» **What needs to be done**:
Using the text about grid storage meetings, decide whether each statement below agrees with it. Answer yes or no for each one and quote the deciding words exactly.
1. The new charter was agreed without any condition.
2. Much of the time went to discussing the WLCG data management jamboree.
3. SRM was designed for data analysis.

Confederated conference confusion

Summaries of the data management sessions at last week's OGF, as well as more CHEP discussion, have appeared in the minutes of this week's storage meeting. Meanwhile, there is a HEPiX meeting this week, which will (probably) be discussed at the storage meeting next week - particularly if we can find someone who went to it. Share and Enjoy.

21 June 2010

Not uncontroversial

Very lively session for the Grid Storage Management community group.

We covered the new charter, agreed with the provision that we replace "EGEE" with something appropriate. We had a quick introduction to the protocol, an introduction which caused a lot more discussion than such introductions normally do.

Much of the time was spent discussing the WLCG data management jamboree. Which in a sense is outside the scope of the group, because the jamboree focused on data analysis, and SRM was designed for transfers and pre-staging and suchlike, completely different use cases.

» **Available data**:
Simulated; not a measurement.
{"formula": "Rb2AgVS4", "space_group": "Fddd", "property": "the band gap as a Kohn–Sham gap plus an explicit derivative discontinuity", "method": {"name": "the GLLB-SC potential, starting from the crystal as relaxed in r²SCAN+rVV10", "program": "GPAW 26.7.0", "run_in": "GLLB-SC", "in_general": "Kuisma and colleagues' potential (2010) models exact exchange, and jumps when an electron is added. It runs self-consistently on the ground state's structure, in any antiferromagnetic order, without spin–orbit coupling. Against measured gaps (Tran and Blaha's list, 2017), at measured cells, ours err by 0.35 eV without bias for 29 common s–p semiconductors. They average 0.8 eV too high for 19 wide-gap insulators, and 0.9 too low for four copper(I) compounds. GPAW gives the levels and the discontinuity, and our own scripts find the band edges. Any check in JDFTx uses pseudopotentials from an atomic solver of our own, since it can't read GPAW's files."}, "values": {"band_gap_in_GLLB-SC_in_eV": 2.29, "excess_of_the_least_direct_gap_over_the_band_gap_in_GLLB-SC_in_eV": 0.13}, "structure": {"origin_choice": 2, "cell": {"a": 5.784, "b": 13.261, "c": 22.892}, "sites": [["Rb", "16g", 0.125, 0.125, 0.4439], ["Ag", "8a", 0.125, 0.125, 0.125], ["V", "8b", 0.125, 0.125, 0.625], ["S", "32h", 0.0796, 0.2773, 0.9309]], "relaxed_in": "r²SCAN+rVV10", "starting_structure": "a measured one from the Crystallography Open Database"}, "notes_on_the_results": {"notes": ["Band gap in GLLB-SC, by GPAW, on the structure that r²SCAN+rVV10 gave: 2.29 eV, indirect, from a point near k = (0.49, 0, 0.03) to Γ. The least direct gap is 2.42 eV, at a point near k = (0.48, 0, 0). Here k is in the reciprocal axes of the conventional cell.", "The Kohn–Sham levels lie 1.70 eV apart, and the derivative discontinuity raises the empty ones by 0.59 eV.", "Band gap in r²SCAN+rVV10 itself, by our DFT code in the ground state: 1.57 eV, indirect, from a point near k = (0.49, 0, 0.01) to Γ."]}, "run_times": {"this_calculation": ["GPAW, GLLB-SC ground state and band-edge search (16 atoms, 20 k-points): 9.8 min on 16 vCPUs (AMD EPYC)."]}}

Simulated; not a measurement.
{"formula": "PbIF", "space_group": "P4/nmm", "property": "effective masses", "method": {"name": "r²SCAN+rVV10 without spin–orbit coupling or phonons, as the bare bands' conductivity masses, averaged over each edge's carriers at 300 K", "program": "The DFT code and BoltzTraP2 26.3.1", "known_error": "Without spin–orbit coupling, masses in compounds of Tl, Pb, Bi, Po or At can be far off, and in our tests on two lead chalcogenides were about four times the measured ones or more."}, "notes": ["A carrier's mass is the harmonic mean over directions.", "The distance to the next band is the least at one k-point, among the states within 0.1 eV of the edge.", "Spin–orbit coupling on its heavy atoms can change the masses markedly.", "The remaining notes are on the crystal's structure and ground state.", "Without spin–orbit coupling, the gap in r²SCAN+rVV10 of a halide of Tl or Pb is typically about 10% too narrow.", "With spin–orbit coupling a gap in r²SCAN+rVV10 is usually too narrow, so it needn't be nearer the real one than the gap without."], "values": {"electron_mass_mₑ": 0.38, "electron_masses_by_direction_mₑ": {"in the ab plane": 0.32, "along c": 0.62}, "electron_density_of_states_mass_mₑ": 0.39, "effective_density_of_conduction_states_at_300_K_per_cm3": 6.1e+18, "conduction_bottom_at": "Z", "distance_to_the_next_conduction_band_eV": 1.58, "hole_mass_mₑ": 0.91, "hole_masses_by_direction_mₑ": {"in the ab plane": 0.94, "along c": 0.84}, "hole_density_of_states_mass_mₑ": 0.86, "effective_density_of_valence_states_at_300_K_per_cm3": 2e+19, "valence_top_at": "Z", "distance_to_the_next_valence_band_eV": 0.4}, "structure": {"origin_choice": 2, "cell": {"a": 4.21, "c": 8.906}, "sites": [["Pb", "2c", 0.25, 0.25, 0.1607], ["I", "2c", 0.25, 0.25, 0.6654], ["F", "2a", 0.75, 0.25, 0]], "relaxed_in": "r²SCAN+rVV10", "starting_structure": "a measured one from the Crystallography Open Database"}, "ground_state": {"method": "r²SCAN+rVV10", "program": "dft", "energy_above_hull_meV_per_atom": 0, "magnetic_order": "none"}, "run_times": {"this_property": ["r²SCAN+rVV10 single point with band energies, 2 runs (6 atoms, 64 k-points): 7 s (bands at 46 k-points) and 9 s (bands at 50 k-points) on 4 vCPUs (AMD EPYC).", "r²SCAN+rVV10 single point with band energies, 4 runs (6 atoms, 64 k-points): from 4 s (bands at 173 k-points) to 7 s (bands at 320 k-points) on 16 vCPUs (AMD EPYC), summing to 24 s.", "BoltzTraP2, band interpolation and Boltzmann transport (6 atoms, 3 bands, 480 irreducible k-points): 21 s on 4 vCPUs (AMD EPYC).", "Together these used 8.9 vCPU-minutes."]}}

» **Solution for this task**:
1. No: "agreed with the provision that we replace "EGEE" with something appropriate"
2. Yes: "Much of the time was spent discussing the WLCG data management jamboree."
3. No: "SRM was designed for transfers and pre-staging and suchlike"